WARNING: YOUR HOME IS AT RISK IF YOU DO NOT KEEP UP PAYMENTS ON A MORTGAGE OR ANY OTHER LOAN SECURED ON IT.

If you choose a top up mortgage or a debt consolidation mortgage:

WARNING: THIS NEW LOAN MAY TAKE LONGER TO PAY OFF THAN YOUR PREVIOUS LOANS. THIS MEANS YOU MAY PAY MORE THAN IF YOU PAID OVER A SHORTER TERM.

WARNING: IF YOU DO NOT MEET THE REPAYMENTS ON YOUR LOAN, YOUR ACCOUNT WILL GO INTO ARREARS. THIS MAY AFFECT YOUR CREDIT RATING, WHICH MAY LIMIT YOUR ABILITY TO ACCESS CREDIT IN THE FUTURE.

Lending criteria terms and conditions apply. Security and insurance are required. Credit facilities are subject to repayment capacity and financial status and are not available to persons under 18 years of age. Mortgaged property must be in the Republic of Ireland. Applicant must be resident in the Republic of Ireland. The loan amount is not based on one fixed formula. Factors reflecting the repayment capacity of each applicant are individually assessed based on a number of factors including qualifying income, net disposable income and existing commitments. Written quotations are available on request from any Ulster Bank Branch.

Ulster Bank subscribes to the IBF voluntary code of conduct on pre-contractual information for home loans. A copy of this brochure is available in all branches.

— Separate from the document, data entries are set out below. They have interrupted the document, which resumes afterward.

Relaxed surfaces of Zr5AuSb3 (P63/mcm)

Miller indices refer to the conventional cell with roughly a = 8.7 Å, c = 5.9 Å. A slab's termination, or an adsorbate's site, needn't be the most stable one. Unless it was free, the lattice is the bulk crystal's, which may come from another functional.

A (10-10) slab (4 Au, 12 Sb and 20 Zr atoms), relaxed in RPBE:
36
Lattice="5.9437 0 0 0 8.7964 0 0 0 28.4493" pbc="T T F"
Sb 1.486 2.57 7.397
Sb 4.458 6.227 7.397
Zr 0 0 8.091
Zr 2.972 0 8.091
Zr 4.458 3.105 8.261
Zr 1.486 5.692 8.261
Au 0 4.398 10.289
Au 2.972 4.398 10.289
Zr 1.486 1.955 10.446
Zr 4.458 6.842 10.446
Sb 4.458 1.059 10.486
Sb 1.486 7.738 10.486
Zr 4.458 3.229 12.514
Zr 1.486 5.567 12.514
Zr 0 0 12.987
Zr 2.972 0 12.987
Sb 1.486 2.698 13.349
Sb 4.458 6.098 13.349
Sb 4.458 1.7 15.101
Sb 1.486 7.096 15.101
Zr 0 4.398 15.462
Zr 2.972 4.398 15.462
Zr 1.486 1.169 15.936
Zr 4.458 7.628 15.936
Zr 4.458 2.444 18.003
Sb 1.486 3.34 17.963
Sb 4.458 5.457 17.963
Zr 1.486 6.353 18.003
Au 0 0 18.16
Au 2.972 0 18.16
Zr 1.486 1.294 20.189
Zr 4.458 7.503 20.189
Zr 0 4.398 20.359
Zr 2.972 4.398 20.359
Sb 4.458 1.828 21.053
Sb 1.486 6.968 21.053

A (10-10) slab with H added as an adsorbate (8 Au, 1 H, 24 Sb and 40 Zr atoms), relaxed in RPBE with the first 36 atoms held:
73
Lattice="5.9437 8.7964 0 -5.9437 8.7964 0 0 0 28.4493" pbc="T T F"
Sb 1.486 2.57 6.147
Sb -1.486 6.227 6.147
Sb 1.486 11.366 6.147
Sb -1.486 15.023 6.147
Zr 0 0 6.841
Zr -2.972 8.796 6.841
Zr 0 8.796 6.841
Zr 2.972 8.796 6.841
Zr -1.486 3.105 7.011
Zr 1.486 5.692 7.011
Zr -1.486 11.901 7.011
Zr 1.486 14.488 7.011
Au -2.972 4.398 9.039
Au 0 4.398 9.039
Au 2.972 4.398 9.039
Au 0 13.195 9.039
Zr -1.486 6.842 9.196
Zr 4.458 6.842 9.196
Sb -4.458 7.738 9.236
Sb 1.486 7.738 9.236
Sb -1.486 9.855 9.236
Sb 4.458 9.855 9.236
Zr -4.458 10.751 9.196
Zr 1.486 10.751 9.196
Zr -1.486 3.229 11.264
Zr 1.486 5.567 11.264
Zr -1.486 12.026 11.264
Zr 1.486 14.363 11.264
Zr 0 0 11.737
Zr -2.972 8.796 11.737
Zr 0 8.796 11.737
Zr 2.972 8.796 11.737
Sb 1.486 2.698 12.099
Sb -1.486 6.098 12.099
Sb 1.486 11.494 12.099
Sb -1.486 14.895 12.099
Sb -4.458 7.091 13.845
Sb 1.486 7.097 13.852
Sb -1.486 10.496 13.851
Sb 4.458 10.496 13.851
Zr -2.972 4.397 14.213
Zr -0.002 4.4 14.21
Zr 2.974 4.4 14.21
Zr 0 13.193 14.213
Zr -1.502 7.627 14.691
Zr 4.474 7.627 14.691
Zr -4.458 9.955 14.682
Zr 1.486 9.967 14.687
Sb 1.486 3.337 16.693
Sb -1.49 5.453 16.718
Zr 1.486 6.347 16.75
Sb 1.486 12.138 16.71
Sb -1.482 14.249 16.718
Zr 1.486 15.148 16.736
Zr -1.487 2.442 16.751
Zr -1.485 11.238 16.751
Au -0.011 8.785 16.894
Au 2.983 8.785 16.894
Au -5.925 8.814 16.954
Au -2.991 8.814 16.954
Zr -1.478 7.483 18.937
Zr 4.45 7.483 18.937
Zr 1.486 10.071 18.914
Zr -4.458 10.148 19.015
Zr 0.007 4.364 19.104
Zr -2.979 13.161 19.104
Zr 0.006 13.19 19.109
Zr 2.965 13.19 19.109
Sb 1.486 6.945 19.792
Sb -4.458 6.967 19.793
Sb -1.426 10.609 19.798
Sb 4.398 10.609 19.798
H 1.486 3.188 20.065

Minimum mortgage amount is €40,000. The maximum sum advanced is the lower of the purchase price or value of the property. For customers who are first time buyers or moving home, the maximum loan to value normally advanced is 90%. A maximum loan to value of 80% is available for customers who are switching their existing mortgage to Ulster Bank. The minimum term of the mortgage is 5 years and the maximum term is 35 years, subject to serviceability after retirement age.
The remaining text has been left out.